The RSF and allied militias escalated their abuses again in November, targeting Massalit people who had found refuge in the El Geneina suburb of Ardamata, rounding up Massalit men and boys and, according to the UN, killing at least 1,000 people.

During the course of these abuses, women and girls were raped and subjected to other forms of sexual violence, and detainees were tortured and otherwise ill-treated. The attackers methodically destroyed critical civilian infrastructure, targeting neighborhoods and sites, including schools, in primarily Massalit displaced communities. They looted on a grand scale; and burned, shelled, and razed neighborhoods to the ground, after emptying them of residents.

These acts were committed as part of a widespread and systematic attack directed against the Massalit and other non-Arab civilian populations of Massalit-majority neighborhoods, and as such also constitute the crimes against humanity of murder, torture, persecution, and forcible transfer of the civilian population, Human Rights Watch said.

The possibility that genocide has been and/or is being committed in Darfur requires urgent action from all governments and international institutions to protect civilians. They should ensure investigation as to whether the facts demonstrate a specific intent on the part of the RSF leadership and its allies to destroy in whole or in part the Massalit and other non-Arab ethnic communities in West Darfur, that is, to commit genocide. If so, they should act to prevent its further perpetration, and to ensure those responsible for its planning and conduct are brought to justice.
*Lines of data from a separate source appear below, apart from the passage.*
Estimates from a network trained on simulations

## amorphous Si60Sr29Ta11 oxide
ML-hybrid DFT (HSE06) results
remark: a learned potential made the glass
estimated E_gap (incl. tail states): 5.28 eV

## a-Si21Ti12.3O66.7
ML-hybrid DFT (HSE06) results
remark: a learned potential made the glass
estimated E_gap (incl. tail states): 4.68 eV

## a-Si₂₅.₆Sn₈.₅O₆₁.₃N₄.₆
ML-DFT (r2SCAN) results
remark: a learned potential made the glass
estimated E_gap (incl. tail states): 3.10 eV

## a-Ga-Se-Sb (26 at.% Se and 20 at.% Sb, balance Ga)
ML-hybrid DFT (HSE06) results
remark: a learned potential made the glass
estimated band gap (tail states excluded): 1.70 eV

## amorphous Si55La31Mg14 oxide
ML-DFT (r2SCAN) results
remark: a learned potential made the glass
estimated E_gap (incl. tail states): 4.51 eV

## a-Se-Ga-S-Si (19 at.% Ga, 15 at.% S and 9 at.% Si, balance Se)
ML-r²SCAN+D3 results
remark: a learned potential made the glass
estimated band gap (tail states excluded): 1.62 eV

## a-Se-Si-Cd (14 at.% Si and 11 at.% Cd, balance Se)
ML-hybrid DFT (HSE06) results
remark: a learned potential made the glass
estimated band gap (tail states excluded): 2.24 eV

## a-Se-Sb-S (24 at.% Sb and 8 at.% S, balance Se)
ML-r²SCAN+D3 results
remark: a learned potential made the glass
estimated band gap (tail states excluded): 1.06 eV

The global community should support the investigations of the International Criminal Court (ICC), while states party to the court should ensure it has the financial resources needed in its regular budget to carry out its mandate in Darfur and across its docket.

Human Rights Watch identified the commander of the RSF, Mohammed "Hemedti" Hamdan Dagalo, his brother Abdel Raheem Hamdan Dagalo, and the West Darfur RSF commander Joma'a Barakallah as those with command responsibility over the forces that carried out these crimes. Human Rights Watch also named RSF allies, including a commander of the Tamazuj armed group and two Arab tribal leaders, as bearing responsibility for fighters that committed serious crimes.

The United Nations in coordination with the African Union should urgently deploy a new mission to protect civilians at risk in Sudan. The Security Council should impose targeted sanctions on those responsible for serious crimes in West Darfur, and individuals and companies that have and are violating the arms embargo. It should widen the existing arms embargo on Darfur to cover all of Sudan.

"The global inaction in the face of atrocities of this magnitude is inexcusable," Hassan said. "Governments should ensure those responsible are held to account, including through targeted sanctions and by stepping up cooperation with the ICC."